YOUR TASK:
Find the line with "A: The N(E) within ~0.4 eV of EF is 0.195" in the entries below. Repeat it, every following line, and the line with "A: The N(E) within ~0.4 eV of EF is 0.540", exactly and with nothing added.

-=-=-=-=-

Simulation summary

Q: What does r2SCAN meta-GGA give for W incorporated on the Ta sublattice in Ta2MoPd (space group P4/mmm, #123) (1 in every 16 substituted)?
A: The N(E) within ~0.4 eV of EF is 0.759 states/eV per atom.

Task: estimate the r2SCAN meta-GGA result for Hg incorporated on the Ga sublattice in V2GaC MAX phase (1 in every 8 substituted).
Answer: N(E) within ~0.4 eV of EF 0.576 states/eV per atom

Q: What does DFT (PBEsol) give for Ag incorporated on the Rh sublattice in VRh2Ga (space group I4/mmm, #139) (1 in every 16 substituted)?
A: The N(E) within ~0.4 eV of EF is 0.847 states/eV per atom, the spin polarization P close to the Fermi level is 24.26 % and the largest atomic spin magnetic moment is 0.359 μB.

Q: What does DFT (PBEsol) give for Zr substituting for Al in NiAs-type AlAs (space group P63/mmc) (1 in 18) (remark: doubtful)?
A: The N(E) within ~0.4 eV of EF is 0.195 states/eV per atom.

Q: What does AM05 give for MnAu5Al (space group P4/mmm, #123)?
A: The N(E) within ~0.4 eV of EF is 0.371 states/eV per atom and the largest atomic spin magnetic moment is 4.308 μB.

Q: What does DFT (PBEsol) give for Mn incorporated on the Cu sublattice (next to 8 Cu and 4 Ni) in NiCu3 (space group P4/mmm, #123) (1 in every 24 substituted)?
A: The N(E) within ~0.4 eV of EF is 0.695 states/eV per atom, the spin polarization P close to the Fermi level is -3.11 %, the total spin magnetic moment of the cell is 4.08 μB and the largest atomic spin magnetic moment is 3.207 μB.

Q: What does DFT-LDA give for Cl incorporated on the S sublattice in Sc2GeS (space group R-3m, #166) (1 in every 7 substituted)?
A: The N(E) within ~0.4 eV of EF is 0.297 states/eV per atom.

Q: What does r2SCAN meta-GGA give for Sr4Ru2CoNiSi4 (space group I-42m, #121)?
A: The N(E) within ~0.4 eV of EF is 0.540 states/eV per atom, the GH is 30.22 GPa, the VRH Young's modulus is 71.95 GPa, the enthalpy of mixing ΔH_mix from the P-4m2 end members Sr2RuCoSi2 and Sr2RuNiSi2 is -1.240 meV/atom, the Voigt-Reuss-Hill Poisson ratio ν_VRH is 0.190 and the speed of sound (longitudinal, polycrystalline) is 4.197 km s⁻¹.

Q: What does r2SCAN+SOC give for a neutral Zr vacancy (site 3 of 3) in Zr5TiN6 (space group C2/m, #12) (36-atom simulation cell)?
A: The N(E) within ~0.4 eV of EF is 0.310 states/eV per atom.

Task: estimate the OFR2 result for Pb substituting for Ag (next to 5 Ag and 7 Al) in Ag4Al5 (space group C2/m) (1 in 12).
Answer: N(E) within ~0.4 eV of EF 0.321 states/eV per atom

Q: What does GFN1-xTB (tight binding) give for a neutral Se antisite on the S site (site 3 of 3) in TiPt4S3Se7 (space group P3m1, #156) (45-atom simulation cell) (remark: doubtful: the average over energy may be far from the value at the Fermi level itself, and can even change the other way)?
A: The N(E) within ~0.4 eV of EF is 0.548 states/eV per atom.

Q: What does HSE06 hybrid DFT give for a neutral N vacancy in Y2PtN2 (space group I4/mmm, #139) (25-atom simulation cell)?
A: The N(E) within ~0.4 eV of EF is 0.148 states/eV per atom.

When CoFe0.5Al0.5 (Pm-3m) is measured, the ordered moment is 2.68 μB (film, 10 nm, for Fe, 300 K, XMCD sum rules).
Q: What does AM05 give for L21 Co2FeAl?
A: The N(E) within ~0.4 eV of EF is 0.500 states/eV per atom, the spin polarization P close to the Fermi level is -13.56 % and the largest atomic spin magnetic moment is 2.705 μB.

Task: estimate the r2SCAN meta-GGA result for Pt incorporated on the Ni sublattice (6-fold site) in Ni2AuSe3 (space group P-3m1, #164) (1 in every 12 substituted).
Answer: N(E) within ~0.4 eV of EF 0.321 states/eV per atom

Task: estimate the DFT-LDA result for the (1 0 0) Y3ZnN surface (space group Cmcm, #63) (7.0 Å thick).
Answer: N(E) within ~0.4 eV of EF 0.750 states/eV per atom

Task: estimate the DFT (PBEsol) result for BaCaCuO3 (space group C2/m, #12).
Answer: N(E) within ~0.4 eV of EF 0.126 states/eV per atom, GH 51.69 GPa, VRH Young's modulus 133.0 GPa, Voigt-Reuss-Hill Poisson ratio ν_VRH 0.287, speed of sound (longitudinal, polycrystalline) 5.554 km s⁻¹ and polycrystalline shear wave velocity 3.037 km s⁻¹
CaGe$_4$O$_{12}$Y$_2$ (#125), (201)-oriented surface
functional: r2SCAN meta-GGA
E$_{surf}$: 1.27 J/m^2

Hg$_3$Pd$_2$Tm$_3$ (#189)
functional: r2SCAN meta-GGA
atomic volume: 21.7 Å³ per atom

Calculated properties

We ran PBEsol on tetragonal TiPdNi2Ge2 (P4mm) and found that its speed of sound (shear waves, polycrystal) is 2.215 km/s and its elastic-constant Debye temperature TD is 312.1 K. We ran PET-MAD-S 1.6 (machine-learned potential) on WHf3S4Se4 (Cc) and found that its speed of sound (shear waves, polycrystal) is 1.927 km/s and its elastic-constant Debye temperature TD is 223.8 K. When hexagonal Mn4CuC2As (P-6m2) is calculated with PBEsol, the speed of sound (shear waves, polycrystal) is 3.312 km/s and the elastic-constant Debye temperature TD is 501.2 K. We ran r2SCAN on orthorhombic SiGe (Pnnm) and found that its speed of sound (shear waves, polycrystal) is 4.026 km/s and its elastic-constant Debye temperature TD is 477.3 K. We ran PET-OMat-S (machine-learned potential) on triclinic CuTaVO6 (P-1) (P-1 order with 67% unlike pairs) (remark: not the ground state) and found that its speed of sound (shear waves, polycrystal) is 2.876 km/s and its elastic-constant Debye temperature TD is 415.5 K. When triclinic CaMn2NbO6 (P1) is calculated with r2SCAN, the speed of sound (shear waves, polycrystal) is 3.444 km/s and the elastic-constant Debye temperature TD is 503.9 K. We ran r2SCAN on orthorhombic CuCoSnS4 (Imma) and found that its speed of sound (shear waves, polycrystal) is 3.240 km/s and its elastic-constant Debye temperature TD is 411.0 K. We ran r2SCAN on PtNi3 (I4/mmm) and found that its speed of sound (shear waves, polycrystal) is 2.691 km/s and its elastic-constant Debye temperature TD is 393.1 K.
First-principles data

Task: estimate the HSE06 on r2SCAN geometries result for a Zn atom (bonded to 4 O; to 6 O without the defect; 2.03 Å from the defect) at an O vacancy (charge 0; the missing O was bonded to 2 In and 2 Zn; nearest metals In at 1.4 Å, Zn at 2.0 Å, Zn at 2.0 Å, Zn at 3.3 Å and Ga at 3.3 Å) in amorphous InGaZnO₄ generated with a cooling rate of 270 K/ps (remark: such values missed their lab check; a learned potential made the glass; the structure isn't a minimum in HSE06; includes a lasting rearrangement of the glass).
Answer: ⁶⁷Zn quadrupolar coupling constant C_Q -9.0 MHz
Computed values

compound; symmetry; functional; ΔEf [eV per atom]
CoPdCl6; R-3, #148; r²SCAN+U; -0.64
With ωB97M-V//r2SCAN+rVV10, we obtain for the reaction [C6H4N3]* + Ru(EtCp)2 → EtCp* + [C6H4N3]Ru(EtCp) (Ru(EtCp)2 = bis(ethylcyclopentadienyl)ruthenium) at a full inhibitor layer of benzotriazole (bound by benzotriazole + OH* → C6H4N3* + H2O; 2.1 per nm²), less one molecule per cell, on amorphous SiO2 with 4.1×10¹⁴ OH/cm² (1.45 nm² supercell) (remark: not checked against measurements; from a constrained structure, not a true saddle; one patch of a glass that a learned potential made; the reference layer relaxed to a lower form; the slab has a lower form) a ΔE‡ relative to the separated reactants of 1.73 eV and an Ea from the adsorbed state of 2.74 eV.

Computed values

## Pb2CdS2Se [C2/m]
PET-MAD-S 1.6 (machine-learned potential) results
transverse wave speed c_T in a polycrystalline solid: 1.766 km s⁻¹
Debye temperature (elastic): 200.2 K

## NbW2MoS8 [P3m1], +2.4% uniaxial strain along [1-100], other dimensions held
rev-vdW-DF2 results
density of electronic states g(E) within roughly 0.4 eV on either side of the Fermi level: 0.202 states/eV per atom

## manganese ruthenium arsenide (MnRu2As) [P4/mmm], spins up-up-down
HISS results
remark: doubtful
ΔE vs. the calculation with initially parallel spins: -55.89 meV per Mn atom

## Cu2MgSSe3Si [P1], P1 order with 67% unlike pairs
DFT-PBEsol results
volume: 20.7 Å³/atom

## Mn-Fe-Al compound MnFe6Al5 [Cmmm]
DFT-PBEsol results
remark: doubtful
electron spin polarization in an energy window around E_F: -18.99 %

## Pd-In-Sn compound Pd9InSn2 [P4/mmm], on the lattice of Ni9InSn2
DFT (r2SCAN) results
computed E_g: 0.00 eV

## Mo-Ru compound MoRu [P-3m1]
DFT (r2SCAN) results
volume: 14.7 Å³/atom

## niobium iodide (NbI5) [P-1], at 6 GPa
rev-vdW-DF2 results
volume: 30.7 Å³/atom

## Zn3Al3Si2TaO14 [P321]
r²SCAN-L results
volume: 10.7 Å³/atom

## CoSb2-type IrN2, -0.5% uniaxial strain along [010]
HSE12s results
computed E_g: 1.02 eV

## C6N4 [P21/c], -0.8% biaxial strain in the (010) plane
PBEsol+D3(BJ) results
m_e*: 1.49 m₀

## Ta-Ru compound Ta5Ru [Cmmm]
DFT (r2SCAN) results
length of lattice vector a: 4.579 Å
b-axis length: 9.817 Å
c lattice constant: 4.565 Å
mass per unit volume: 16.28 g cm⁻³
⟨d_NN⟩: 2.780 Å
minimum first-shell distance around Ta: 2.774 Å

## AgAlO8Se2 [C2/m]
TPSS results
m_e*: 0.47 m₀

## Hf3NSb [Pm-3m]
PET-OMat-S (machine-learned potential) results
softest optical mode frequency at q = 0 (negative if unstable): 89.09 cm⁻¹

## NiTiO3 [Pnma]
PET-OMat-S (machine-learned potential) results
volume: 10.1 Å³/atom
experiment: NiTiO3 (R-3): volume = 10.08 Å³/atom (diffraction)

## ScHfTaO6 [P-31c], -0.75% biaxial strain in the (0001) plane
DFT (r2SCAN) results
volume: 12.0 Å³/atom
Formula & Symmetry & observed & Functional & Result \\
\hline
CuI & P3m1 & CuI (F-43m): formation enthalpy = -67.8 kJ/mol (298.15 K) & r2SCAN+rVV10 & formation energy -0.1 eV atom⁻¹ \\
TiMo$_{5}$P$_{2}$ & I222 & - & r²SCAN & square root of the Fermi-surface average of v_F² 2.29 10⁵ m/s \\
Sb$_{2}$O$_{3}$ & C2/m & Sb2O3 (phase not stated): density = 5.67 g/cm³ (printed as specific gravity), cohesive energy = 4.14 eV per atom (heats of formation) & r2SCAN+rVV10 & ρ 5.56 g/cm3; decomposition energy ΔE$_{d}$ (compound minus competing phases) 20 meV per atom; cohesion energy 4.26 eV atom⁻¹ \\
A15 V$_{3}$Co & - & - & r²SCAN & ρ 7.15 g/cm3; cohesion energy 4.85 eV atom⁻¹; DOS at the Fermi level 0.50 per eV per atom \\
YOBr$_{3}$ & Cmc2$_{1}$ & - & r2SCAN+rVV10 with independent particles and HSE06's gap, at long wavelengths & long-wavelength birefringence in the independent-particle approximation 0.609; static refractive index in the independent-particle approximation 2.07 \\
Ca2Mg2Cd & I4/mmm & - & r²SCAN & flat-surface solar absorptance 25 %; plasmonic quality factor −ε$_{1}$/ε$_{2}$ at 532 nm 1.93; R(532 nm) 78 %; luminous transmittance in daylight (10 nm film) 40 %; reflectance difference between polarizations at 532 nm 6 points \\
NaHg$_{2}$ & P6/mmm & formation enthalpy = -78.24 kJ/mol, or -0.2703 eV/atom (powder, 291 K, calorimetry) & r²SCAN & formation energy -0.3 eV atom⁻¹ \\
PbBiAsTe & P4/mmm & - & vdW-DF3-opt2 & formation energy -0.1 eV atom⁻¹ \\
KBi(SO$_{4}$)$_{2}$ & P-3 & - & r²SCAN & electronic contribution to the dielectric constant 2.81; lowest zone-center optical phonon frequency -72 cm-1; top of the phonon spectrum at Γ with the LO–TO correction applied 1279 cm-1 \\
TlGeI$_{2}$Cl & Cc & - & r2SCAN+rVV10 & formation energy -0.6 eV atom⁻¹ \\
RhIr & C2/m & - & r²SCAN & calculated band-gap energy 0.0 eV \\
CuAs$_{3}$ & Im-3m & - & r²SCAN & formation energy 0.2 eV atom⁻¹ \\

DFT results

BeHgZn2Se4 (R3m, rhombohedral); HSE06 hybrid DFT; calculated lowest direct bandgap 1.416 eV; orientationally averaged effective hole mass (harmonic average) 0.362 m₀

-=-=-=-=-

REPLY TO THE TASK:
A: The N(E) within ~0.4 eV of EF is 0.195 states/eV per atom.

Q: What does AM05 give for MnAu5Al (space group P4/mmm, #123)?
A: The N(E) within ~0.4 eV of EF is 0.371 states/eV per atom and the largest atomic spin magnetic moment is 4.308 μB.

Q: What does DFT (PBEsol) give for Mn incorporated on the Cu sublattice (next to 8 Cu and 4 Ni) in NiCu3 (space group P4/mmm, #123) (1 in every 24 substituted)?
A: The N(E) within ~0.4 eV of EF is 0.695 states/eV per atom, the spin polarization P close to the Fermi level is -3.11 %, the total spin magnetic moment of the cell is 4.08 μB and the largest atomic spin magnetic moment is 3.207 μB.

Q: What does DFT-LDA give for Cl incorporated on the S sublattice in Sc2GeS (space group R-3m, #166) (1 in every 7 substituted)?
A: The N(E) within ~0.4 eV of EF is 0.297 states/eV per atom.

Q: What does r2SCAN meta-GGA give for Sr4Ru2CoNiSi4 (space group I-42m, #121)?
A: The N(E) within ~0.4 eV of EF is 0.540 states/eV per atom, the GH is 30.22 GPa, the VRH Young's modulus is 71.95 GPa, the enthalpy of mixing ΔH_mix from the P-4m2 end members Sr2RuCoSi2 and Sr2RuNiSi2 is -1.240 meV/atom, the Voigt-Reuss-Hill Poisson ratio ν_VRH is 0.190 and the speed of sound (longitudinal, polycrystalline) is 4.197 km s⁻¹.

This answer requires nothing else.